Superintendent Diana Bourisaw expressed disappointment at the state vote, insisted the district was improving and said she hoped the new governing board would allow her to remain in charge.

A parent in St. Louis, Etta Key, 38, teaches 16- to 78-year-olds in an adult literacy class where she said she has no trouble picking out the students who went to St. Louis public schools. Their grades are always low, she said.

"Change is needed," Key said. "What's going on isn't working. This board is a mess."

State Department of Elementary and Secondary Education staff said the school district with 32,000 students had failed to meet both academic and financial standards.

The district met only four of the 14 performance standards set by the state, failing in such areas as middle and high school math scores, graduation rates and college placement. To remain provisionally accredited, it would need to meet six of the 14 standards. Full accreditation requires meeting nine of the standards.

If trends hold, 13,000 of the students now enrolled in the district will not graduate, Slay said. Of those who do, only half will take the college entrance ACT test. Of them, less than 12 percent will score at or above the national average.

Sullivan, 54, will serve as chief executive of the three-member transitional board if his appointment is approved by the Missouri Senate.

He is chairman of the St. Louis construction firm McBride and Son Management Co. Inc. He is also founder of the Read, Write and Run program that promotes reading and wellness among children.

Sullivan said his first priority will be to listen to concerns from students, teachers and everyone else affiliated with the district.

Blunt said he was sensitive to those concerned about the takeover.

"I know change is hard, but I think change is necessary," he said.

Slay expects to name his appointment to the new board next week. Aldermanic President Jim Shrewsbury, who this month lost in a Democratic primary to Alderman Lewis Reed, said Reed should make the third appointment. Reed is unopposed in the general election in April. Reed said he has not decided on an appointment.

### EXERCISE DETAILS
From the article on the St. Louis school district, list every person mentioned by name, leaving out company names. Give each name in the fullest form the article uses, without titles, in order of first appearance.

### INFORMATION PROVIDED

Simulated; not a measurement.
{"material": "amorphous SiO₂/largely crystalline HfO₂ with an oxide layer of 50% Ca and 50% Sc", "family": "dipole layers between amorphous silica and largely crystalline hafnia", "design": {"dopant": "Sc", "codopant": "Ca", "share": 50}, "added_cations_1e14_per_cm2": {"Ca": 3.63, "Sc": 3.63}, "method": "Learned potentials made this structure. NEP89 quenched the two films, and PET-MAD relaxed them, and then, with every mass set to 25 u, melted the middle of the stack at 5000 K, held it at 3200 K for 4.5 ps, cooled it to 1400 K in 9 ps and then to 100 K, and relaxed it. r²SCAN at 500 eV (PAW, Γ point, dipole correction) then relaxed it for up to 12 steps, towards 0.12 eV/Å. Atoms tagged 0 stayed where the potentials put them, and those tagged 2 moved as one body. The undoped stacks' and crystalline oxides' values were calculated beforehand in the DFT code, with the same PAW files. A threshold shift is the vacuum step of a blank, which is the same stack with a layer of HfO₂, less this stack's.", "check_against_measurements": "This method missed its check: for six elements, differences between mean shifts were 0.32 V off, where 0.25 was allowed and predicting no change gives 0.44. That supports a large change's direction, and not its size. The other quantities are unchecked. No measured shift was compared for Ca. Measured with Sc alone, in other stacks: −0.05 V for a whole film of its oxide, with fixed charge taken out (Adachi et al., ECS Transactions 11(4), 157, 2007).", "limits": "There is no silicon channel, gate metal or fixed charge, and the layer was put at the interface by hand. The potentials have no explicit long-range electrostatics. PET-MAD's energies favour large dipoles more than r²SCAN's do, so it probably exaggerates differences between layers. The slab's free faces can set its gap. The melt's height is fixed by an assumed volume for each oxide, which the added thickness mostly repeats.", "note": "This is one small glass. Its step scatters from glass to glass by 0.6 to 1.2 V, depending on the layer, so only the mean of many is a prediction. A state's shares are as the DFT code divides it among the atoms, and another division would give other shares.", "zero_of_the_shifts": "The blank only adds HfO₂ to HfO₂, which should shift nothing, yet its vacuum step lies 0.26 ± 0.05 V from that of the stack with no layer, for an unknown cause. So the zero of these shifts is unsure by about that much, and those from the blank were mostly more negative than the measured ones.", "threshold_shift_of_all_cells_V": {"mean": -0.496, "standard_error": 0.076, "cells": 128, "mean_from_the_stack_with_no_layer": -0.231}, "r2SCAN": {"vacuum_step_hafnia_less_silica_eV": 0.009, "slab_gap_eV": 3.55, "highest_filled_state_shares": {"O": 0.95, "Si": 0.0, "Hf": 0.05, "Ca": 0.0, "Sc": 0.0}, "lowest_empty_state_shares": {"O": 0.6, "Si": 0.37, "Hf": 0.01, "Ca": 0.02, "Sc": 0.0}, "threshold_shift_V": -1.799, "largest_force_left_eV_per_angstrom": 0.546, "dopants": {"Ca": {"effective_coordination_number": 5.04, "oxygen_bond_angstrom": 2.331, "share_of_its_oxygens_on_Si": 0.56, "share_of_its_oxygens_on_Hf": 0.61}, "Sc": {"effective_coordination_number": 5.35, "oxygen_bond_angstrom": 2.084, "share_of_its_oxygens_on_Si": 0.33, "share_of_its_oxygens_on_Hf": 0.83}}, "Si_O_Si_bridges": 40, "oxygens_on_one_Si": 15, "O_O_bonds": 0}, "structure_from_the_learned_potentials": {"cell_angstrom": [10.5, 10.5, 29.0], "elements": "O O Si O Si O Si O O O O Si O Si O O Si O O O O O O Si O O O O Si O O O Si Si Si O O Si O O Si O Si O O Si Si O O Si O Si Si O Si Si O O O O O O O O O O O Si O O Si Si Hf O O Hf O Hf Hf O O O O O O Hf O Hf O O O O O Hf Hf O Hf Hf O O Hf Hf O O Hf Hf Hf O O Hf O Hf O O O O O O Hf Hf O O O Hf O Hf O O O O O O O O O O O O Hf O O O Hf Hf O Ca Sc O Sc O Ca Ca O O O O Ca O O O Sc Sc", "tags": "111000110001001010101111110011110111101001001100010100001011100110110101222222112212222211212222122111211211212111222212121211211121111121121121111111111111111111", "positions_angstrom": [[4.022, 3.13, 9.8], [3.248, 5.83, 10.114], [0.377, 7.512, 12.78], [10.055, 2.446, 9.171], [4.059, 4.326, 6.221], [10.076, 6.903, 8.013], [2.559, 7.16, 10.822], [3.382, 2.586, 13.936], [9.13, 8.247, 6.134], [6.52, 6.773, 7.976], [8.006, 0.011, 6.066], [4.632, 9.446, 10.73], [5.602, 4.932, 6.155], [1.937, 6.441, 5.913], [1.208, 7.39, 9.935], [5.473, 0.71, 6.804], [4.662, 3.602, 13.964], [7.048, 4.171, 8.208], [7.108, 6.161, 12.191], [9.766, 10.467, 7.919], [9.099, 0.284, 10.489], [5.56, 8.349, 9.984], [4.434, 0.44, 10.108], [3.404, 1.585, 9.645], [5.778, 5.219, 10.267], [9.667, 6.706, 11.983], [3.003, 5.303, 5.375], [2.064, 6.485, 7.538], [9.157, 9.905, 11.902], [9.903, 10.24, 15.563], [1.55, 3.95, 9.622], [4.578, 6.928, 12.145], [3.913, 1.186, 6.648], [8.195, 7.2, 11.543], [6.621, 3.977, 9.736], [5.208, 9.741, 12.185], [1.859, 6.987, 12.277], [9.46, 9.825, 6.429], [7.29, 3.006, 10.717], [7.665, 1.368, 8.261], [1.809, 9.397, 6.171], [7.992, 7.343, 9.929], [6.841, 5.403, 7.153], [6.835, 9.361, 8.18], [0.087, 9.143, 12.305], [0.726, 2.704, 10.345], [6.793, 7.977, 9.035], [0.389, 10.054, 5.645], [3.007, 0.001, 5.938], [5.565, 5.703, 11.841], [3.948, 2.685, 5.929], [3.067, 4.433, 9.272], [1.074, 7.456, 8.374], [0.328, 6.162, 5.608], [9.141, 1.09, 8.935], [9.542, 6.713, 6.486], [3.204, 9.882, 14.185], [3.537, 4.511, 7.702], [4.891, 4.461, 12.594], [6.133, 3.008, 14.21], [0.093, 2.728, 11.81], [3.166, 1.264, 8.093], [1.465, 8.93, 7.734], [1.697, 9.131, 16.41], [3.204, 8.66, 10.738], [2.218, 7.992, 5.409], [8.765, 0.37, 13.18], [8.563, 0.367, 14.906], [8.254, 5.712, 6.373], [1.974, 1.548, 10.453], [6.946, 0.243, 7.31], [3.078, 9.086, 15.61], [9.857, 8.844, 23.187], [2.853, 2.347, 21.619], [8.102, 4.751, 23.614], [8.105, 0.937, 22.099], [9.851, 2.349, 21.616], [4.604, 0.937, 22.102], [4.575, 5.28, 18.406], [8.181, 1.172, 19.994], [2.853, 7.595, 21.602], [1.105, 9.989, 23.619], [10.32, 9.375, 18.36], [8.108, 9.993, 23.62], [9.855, 5.067, 21.8], [6.355, 8.846, 23.191], [6.353, 10.322, 21.81], [1.106, 6.182, 22.082], [7.285, 10.244, 15.653], [9.97, 3.984, 18.045], [4.601, 9.992, 23.625], [8.119, 8.38, 17.42], [9.86, 7.595, 21.6], [2.855, 3.6, 23.2], [6.354, 3.603, 23.195], [8.102, 2.307, 23.571], [2.814, 2.443, 19.539], [9.853, 3.601, 23.198], [9.856, 10.321, 21.804], [6.185, 4.046, 17.908], [4.715, 8.383, 13.521], [8.145, 5.065, 18.035], [4.606, 2.305, 23.576], [8.084, 3.712, 19.592], [6.489, 7.757, 19.479], [1.105, 0.936, 22.098], [9.9, 2.526, 19.537], [0.911, 6.488, 19.876], [1.105, 7.546, 23.558], [9.776, 7.724, 19.436], [1.105, 4.745, 23.616], [1.156, 5.188, 18.337], [4.587, 3.778, 19.845], [6.73, 1.426, 17.899], [6.355, 5.068, 21.794], [8.108, 7.553, 23.553], [6.35, 2.348, 21.615], [2.856, 5.065, 21.802], [2.894, 2.75, 16.123], [8.105, 6.186, 22.08], [2.863, 6.21, 17.499], [4.606, 4.749, 23.616], [8.091, 6.432, 19.788], [2.854, 8.844, 23.19], [1.063, 1.229, 19.914], [8.13, 10.307, 18.384], [1.1, 2.302, 23.572], [4.819, 6.528, 19.927], [3.408, 7.596, 14.98], [8.162, 8.996, 19.939], [6.357, 7.598, 21.601], [2.995, 3.779, 17.947], [1.194, 3.745, 19.769], [6.071, 9.472, 18.452], [4.727, 2.005, 16.393], [8.024, 8.746, 12.001], [4.608, 7.552, 23.553], [4.09, 4.544, 15.235], [6.329, 2.663, 19.535], [2.855, 10.32, 21.806], [9.948, 6.426, 17.784], [4.601, 1.212, 19.758], [4.605, 6.184, 22.081], [0.8, 0.303, 17.198], [8.435, 1.983, 15.007], [9.997, 8.032, 16.151], [2.591, 5.884, 15.543], [2.624, 1.194, 17.757], [4.791, 0.501, 17.779], [1.285, 1.624, 15.579], [10.01, 3.223, 15.96], [1.881, 1.049, 13.316], [4.373, 9.426, 16.526], [9.652, 1.369, 17.794], [6.142, 6.636, 17.733], [0.397, 7.186, 14.332], [8.274, 2.651, 12.7], [1.39, 4.418, 16.058], [6.209, 7.92, 14.566], [8.056, 4.336, 16.21], [6.705, 2.754, 16.141], [6.365, 8.466, 16.44]]}, "structure_after_r2SCAN": {"cell_angstrom": [10.5, 10.5, 29.0], "elements": "O O Si O Si O Si O O O O Si O Si O O Si O O O O O O Si O O O O Si O O O Si Si Si O O Si O O Si O Si O O Si Si O O Si O Si Si O Si Si O O O O O O O O O O O Si O O Si Si Hf O O Hf O Hf Hf O O O O O O Hf O Hf O O O O O Hf Hf O Hf Hf O O Hf Hf O O Hf Hf Hf O O Hf O Hf O O O O O O Hf Hf O O O Hf O Hf O O O O O O O O O O O O Hf O O O Hf Hf O Ca Sc O Sc O Ca Ca O O O O Ca O O O Sc Sc", "tags": "111000110001001010101111110011110111101001001100010100001011100110110101222222112212222211212222122111211211212111222212121211211121111121121121111111111111111111", "positions_angstrom": [[4.012, 3.174, 9.794], [3.289, 5.889, 10.112], [0.496, 7.68, 12.81], [10.055, 2.446, 9.171], [4.059, 4.326, 6.221], [10.076, 6.903, 8.013], [2.581, 7.219, 10.8], [3.593, 2.806, 13.946], [9.13, 8.247, 6.134], [6.52, 6.773, 7.976], [8.006, 0.011, 6.066], [4.663, 9.502, 10.679], [5.602, 4.932, 6.155], [1.937, 6.441, 5.913], [1.218, 7.416, 9.932], [5.473, 0.71, 6.804], [4.833, 3.867, 13.837], [7.048, 4.171, 8.208], [7.232, 6.219, 12.171], [9.766, 10.467, 7.919], [9.14, 0.315, 10.446], [5.534, 8.341, 9.944], [4.423, 0.479, 10.051], [3.387, 1.63, 9.64], [5.882, 5.39, 10.212], [9.751, 6.837, 12.1], [3.003, 5.303, 5.375], [2.064, 6.485, 7.538], [9.22, 10.026, 11.889], [10.52, 10.746, 15.023], [1.54, 4.033, 9.582], [4.775, 7.096, 12.257], [3.913, 1.186, 6.648], [8.29, 7.31, 11.564], [6.62, 4.061, 9.742], [5.366, 9.878, 12.052], [1.93, 7.053, 12.27], [9.46, 9.825, 6.429], [7.249, 3.054, 10.698], [7.665, 1.368, 8.261], [1.809, 9.397, 6.171], [8.032, 7.42, 9.941], [6.841, 5.403, 7.153], [6.835, 9.361, 8.18], [0.155, 9.264, 12.285], [0.723, 2.781, 10.321], [6.793, 7.977, 9.035], [0.389, 10.054, 5.645], [3.007, 0.001, 5.938], [5.668, 5.851, 11.801], [3.948, 2.685, 5.929], [3.073, 4.477, 9.28], [1.074, 7.456, 8.374], [0.328, 6.162, 5.608], [9.141, 1.09, 8.935], [9.542, 6.713, 6.486], [3.48, 10.214, 14.137], [3.537, 4.511, 7.702], [4.905, 4.565, 12.366], [6.382, 3.445, 14.052], [0.087, 2.917, 11.769], [3.166, 1.264, 8.093], [1.465, 8.93, 7.734], [2.168, 9.741, 16.524], [3.24, 8.705, 10.734], [2.218, 7.992, 5.409], [8.812, 0.578, 13.079], [9.034, 0.742, 14.761], [8.254, 5.712, 6.373], [1.946, 1.621, 10.4], [6.946, 0.243, 7.31], [3.479, 9.532, 15.623], [10.287, 9.351, 23.011], [3.283, 2.854, 21.442], [8.532, 5.258, 23.438], [8.535, 1.443, 21.923], [10.281, 2.856, 21.44], [5.034, 1.443, 21.926], [4.942, 5.852, 18.208], [8.591, 1.695, 19.81], [3.283, 8.101, 21.426], [1.535, 10.495, 23.443], [10.618, 9.885, 18.205], [8.538, 10.5, 23.444], [10.285, 5.574, 21.623], [6.785, 9.352, 23.015], [6.783, 10.828, 21.634], [1.536, 6.689, 21.906], [8.051, 10.516, 15.827], [10.34, 4.492, 17.881], [5.031, 10.499, 23.449], [8.498, 8.622, 17.541], [10.29, 8.102, 21.423], [3.285, 4.107, 23.024], [6.784, 4.11, 23.019], [8.532, 2.814, 23.395], [3.312, 3.021, 19.399], [10.283, 4.108, 23.022], [10.286, 10.828, 21.627], [6.579, 4.602, 17.739], [5.012, 8.644, 13.528], [8.567, 5.587, 17.831], [5.036, 2.812, 23.399], [8.485, 4.243, 19.411], [6.938, 8.265, 19.315], [1.535, 1.442, 21.922], [10.254, 3.061, 19.364], [1.304, 6.991, 19.711], [1.535, 8.053, 23.382], [10.126, 8.196, 19.273], [1.535, 5.252, 23.439], [1.542, 5.684, 18.184], [4.994, 4.317, 19.676], [7.167, 1.976, 17.712], [6.785, 5.575, 21.618], [8.538, 8.059, 23.377], [6.78, 2.854, 21.439], [3.286, 5.572, 21.625], [3.266, 3.23, 16.061], [8.535, 6.692, 21.904], [3.168, 6.688, 17.278], [5.036, 5.256, 23.44], [8.494, 6.895, 19.628], [3.284, 9.35, 23.014], [1.447, 1.654, 19.539], [8.534, 10.807, 18.246], [1.53, 2.809, 23.396], [5.235, 7.041, 19.749], [3.754, 8.006, 15.058], [8.566, 9.509, 19.854], [6.787, 8.105, 21.425], [3.406, 4.325, 17.81], [1.59, 4.194, 19.604], [6.518, 9.997, 18.307], [5.154, 2.543, 16.26], [8.103, 8.858, 11.99], [5.038, 8.058, 23.377], [4.293, 4.959, 14.99], [6.734, 3.207, 19.37], [3.285, 10.826, 21.63], [10.401, 6.922, 17.588], [5.089, 1.748, 19.633], [5.035, 6.691, 21.904], [1.37, 0.882, 17.541], [8.73, 2.342, 14.858], [10.42, 8.698, 16.093], [2.719, 6.312, 15.29], [3.263, 1.703, 17.729], [5.269, 1.025, 17.638], [1.638, 2.066, 15.813], [10.349, 3.586, 15.851], [1.856, 1.184, 13.684], [4.87, 9.932, 16.362], [10.04, 1.854, 17.623], [6.436, 7.163, 17.524], [0.712, 7.475, 14.383], [8.328, 2.912, 12.635], [1.711, 4.797, 15.943], [6.603, 8.361, 14.481], [8.459, 4.822, 16.022], [7.051, 3.306, 15.994], [6.791, 8.874, 16.371]]}, "run_times": ["melt and quench of 2 cells with the learned potential PET-MAD, 64 runs (162 atoms): 2,606 to 8,072 s each on 4 vCPUs (AMD EPYC, Intel Xeon).", "r²SCAN relaxation, 128 runs (162 atoms): 84 to 991 s each on 16 vCPUs (AMD EPYC, Intel Xeon).", "HSE06 single point, 4 runs (162 atoms): 425 to 813 s each on 16 vCPUs (AMD EPYC, Intel Xeon)."]}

### FINISHED TASK
Diana Bourisaw, Etta Key, Slay, Sullivan, Blunt, Jim Shrewsbury, Lewis Reed